On Wed, 15 Mar 2017 13:22:53 -0400
"Ted Unangst" <t...@tedunangst.com> wrote:
...
> > 1. Loops - Use C99 style initialisation?
> >     for(int i = 0; i < monsters; i < 666)  
> 
> No.
> 
> > 3. Anything of major concern.  
> 
> Adding a new character to the lexer potentially breaks existing
> config files.

I was considering that, considering that maybe someone will want
"foo=bar" parameters in their command lines.
Which is why I am thinking it is best to strike here while the iron is
hot rather than, say, 5 years later, when people have come up with
complex and tuned-over-the-years configurations. Not something difficult to
fix either, just enclose in quotes or escape, as necessary with curly
braces.

There is a way around this (such as not moving to "eow" on special
characters, when the lexer is in a 'command-line argument-parsing
mode') but that may require code added to the lexer. How much
extra code is needed, I don't know.

This function of parsing is the lexer's domain, and seems neater than
having what is essentially two separate lexers; all I am doing here is
merging the "mini-lexer" into the main lexer.

> 
> Also, I'm not sure how you tested this, because it doesn't work like
> you say it does. setenv { HERE=there } copies both $HERE and $there
> from the current environment. It does not set HERE=there. That's very
> wrong.
> 

How are you getting that result?
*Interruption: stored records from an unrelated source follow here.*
Relaxed structures from a DFT study of SiCl3F adsorbed on Si-terminated Mo3Si(110)

They can include metastable forms and reference structures, such as a clean host or a free molecule. Learned potentials proposed many of the starting structures, and made any amorphous part.

A slab (Cl3FMo48Si25), relaxed in rev-vdW-DF2 with the first 32 atoms held:
77
Lattice="11.9807 0 0 -3.9936 11.2955 0 0 0 25" pbc="T T F"
Si 5.99 0 6
Si 9.984 1.412 6
Si 1.997 2.824 6
Si 5.99 4.236 6
Si -1.997 5.648 6
Si 1.997 7.06 6
Si 5.99 8.472 6
Si -1.997 9.884 6
Mo 0.499 0.706 6.865
Mo 3.494 0.706 6.865
Mo -0.499 3.53 6.865
Mo 8.486 3.53 6.865
Mo 4.493 6.354 6.865
Mo 7.488 6.354 6.865
Mo 0.499 9.178 6.865
Mo 3.494 9.178 6.865
Mo 7.987 0.706 7.729
Mo 5.99 2.118 7.729
Mo 3.994 3.53 7.729
Mo 1.997 4.942 7.729
Mo 0 6.354 7.729
Mo -1.997 7.766 7.729
Mo 7.987 9.178 7.729
Mo 5.99 10.589 7.729
Mo 1.498 2.118 8.594
Mo 10.483 2.118 8.594
Mo 6.489 4.942 8.594
Mo 9.485 4.942 8.594
Mo 2.496 7.766 8.594
Mo 5.491 7.766 8.594
Mo -1.498 10.589 8.594
Mo 1.498 10.589 8.594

Here is what I am getting:

        $ export HERE=hello
        $ export there=world
        $ echo $HERE $there
        hello world
        $ doas ~/test.sh
        HERE is there
        there is

The shell script:

        #!/bin/sh
        echo "HERE" is $HERE
        echo "there" is $there

And /etc/doas.conf:

        permit persist setenv { HERE=there } :wheel
        permit nopass keepenv root

This test behaves correctly on my end.